In each benchmark leading to the middle class, African-Americans trailed all racial groups from childhood to age 40. Only a third of blacks entered the middle class, compared with nearly 70 percent of whites and 52 percent of Hispanics.
A Brookings Institution report, "Pathways to the Middle Class: Balancing Personal and Public Responsibilities," shows that children who achieve professional success are disproportionally from higher-income and white families; those who never move up come from lower-income or black families, or both.
While high poverty rates can help explain these numbers, other obstacles to the middle class include teenage and unwed pregnancies and criminal convictions, said Juan Williams, a Fox News commentator who appeared on the Brookings panel.
Another avenue that slows ascension is poor education. In early childhood, 56 percent of black 5-year-olds possess adequate pre-reading and math skills and demonstrate behaviors considered "school-appropriate," compared with 61 percent of Hispanics and 68 percent of whites.
The road ahead for blacks is riddled with obstacles.
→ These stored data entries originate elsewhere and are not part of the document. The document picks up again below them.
First-principles data

crystal	system	functional	remark	result
amorphous InGaZnO4 (a-InGaZnO4)	Zn atom (bonded to 4 O at 1.92 to 2.07 Å), sample 3, generated by quenching, no defect introduced	r2SCAN with semicore states	such values missed their lab check; a learned potential made the glass	zinc-67 quadrupolar coupling C_Q -15.3 MHz
amorphous InZnO_x (In/Zn = 1/3)	Zn atom (bonded to 4 O; 3.93 Å from the defect) (the higher in coupling of 2 such) at an O vacancy holding one H (charge +1; as H on metal; the missing O was bonded to 1 In and 3 Zn; nearest metals Zn at 1.9 Å, Zn at 1.9 Å, Zn at 2.5 Å, In at 2.7 Å and In at 3.3 Å)	r²SCAN	such values missed their lab check; a learned potential made the glass; the structure isn't a minimum in HSE06	zinc-67 quadrupolar coupling C_Q 19.2 MHz; electric-field-gradient (EFG) asymmetry η 0.89
amorphous In-Ga-Zn oxide (In:Ga:Zn = 1:1:4)	Zn atom (bonded to 4 O at 1.96 to 2.06 Å), defect-free, quenched sample 4	LAK on r2SCAN geometries	such values missed their lab check; a learned potential made the glass	zinc-67 quadrupolar coupling C_Q 23.1 MHz
amorphous In-Ga-Zn oxide (In:Ga:Zn = 2:1:3)	Zn atom (bonded to 4 O; 2.31 Å from the defect) at interstitial H (charge -1; as H on metal; nearest metals Zn at 1.6 Å, Zn at 1.9 Å, Zn at 2.1 Å, Zn at 2.3 Å and Zn at 3.0 Å)	HSE06 on r2SCAN geometries	such values missed their lab check; a learned potential made the glass; usually not the lowest form at this charge	zinc-67 quadrupolar coupling C_Q -30.9 MHz
amorphous indium gallium zinc oxide with an atomic ratio of In:Ga:Zn = 1:2:1	Zn atom (bonded to 4 O at 1.90 to 2.00 Å), sample 3, generated by quenching, no defect introduced	LAK on r2SCAN geometries	such values missed their lab check; a learned potential made the glass	zinc-67 quadrupolar coupling C_Q 17.4 MHz
amorphous GaZnO_x (Ga/Zn = 1/1)	Zn atom (bonded to 4 O; 3.09 Å from the defect) at an O vacancy holding two H (charge 0; as two H on metals; the missing O was bonded to 2 Ga and 2 Zn; nearest metals Ga at 1.9 Å, Zn at 2.3 Å, Zn at 2.7 Å, Zn at 3.0 Å and Ga at 3.0 Å)	HSE06 on r2SCAN geometries	such values missed their lab check; a learned potential made the glass	zinc-67 quadrupolar coupling C_Q 15.7 MHz
amorphous indium gallium zinc oxide with an atomic ratio of In:Ga:Zn = 1:3:6	Zn atom (bonded to 4 O; 3.97 Å from the defect) at interstitial H (charge -1; as H on metal; nearest metals Zn at 1.6 Å, Zn at 1.7 Å, Ga at 2.3 Å, Zn at 2.8 Å and In at 3.1 Å)	LAK on r2SCAN geometries	such values missed their lab check; a learned potential made the glass; usually not the lowest form at this charge	zinc-67 quadrupolar coupling C_Q -26.5 MHz
amorphous InZnO_x (In/Zn = 1/1)	Zn atom (bonded to 4 O at 1.90 to 2.03 Å), sample 1, generated by quenching, no defect introduced	HSE06 on r2SCAN geometries	such values missed their lab check; a learned potential made the glass	zinc-67 quadrupolar coupling C_Q -22.7 MHz
amorphous indium gallium zinc oxide with an atomic ratio of In:Ga:Zn = 1:3:2	Zn atom (bonded to 4 O at 1.89 to 2.01 Å), sample 5, generated by quenching, no defect introduced	LAK on r2SCAN geometries	such values missed their lab check; a learned potential made the glass	zinc-67 quadrupolar coupling C_Q 18.9 MHz
amorphous indium gallium zinc oxide with an atomic ratio of In:Ga:Zn = 3:2:1	Zn atom (bonded to 5 O at 1.99 to 2.15 Å), sample 1, generated by quenching, no defect introduced	r2SCAN with semicore states	such values missed their lab check; a learned potential made the glass	zinc-67 quadrupolar coupling C_Q 17.9 MHz
amorphous InZnO_x (In/Zn = 1/2)	Zn atom (bonded to 4 O; 2.79 Å from the defect) at interstitial H (charge +1; as a hydroxyl; nearest metals Zn at 2.5 Å, Zn at 2.6 Å, In at 2.6 Å, In at 2.6 Å and Zn at 2.8 Å)	LAK on r2SCAN geometries	such values missed their lab check; a learned potential made the glass	zinc-67 quadrupolar coupling C_Q -11.5 MHz
amorphous indium gallium zinc oxide with an atomic ratio of In:Ga:Zn = 5:1:3	Zn atom (bonded to 5 O at 2.01 to 2.25 Å), sample 3, generated by quenching, no defect introduced	r²SCAN	such values missed their lab check; a learned potential made the glass	zinc-67 quadrupolar coupling C_Q -10.3 MHz; electric-field-gradient (EFG) asymmetry η 0.44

By age 11, only 52 percent of black kids have adequate English and math skills, compared with 73 percent of white youngsters.
By high school, 39 percent of blacks graduate with a 2.5 grade-point average; have no conviction for a criminal offense; or exit their teens without becoming a parent.
"The most dramatic difference is that whites are twice as likely to end up in the middle class by middle age, which is essentially making three times the poverty line compared to blacks," said Scott Winship, an institute fellow and a report coauthor.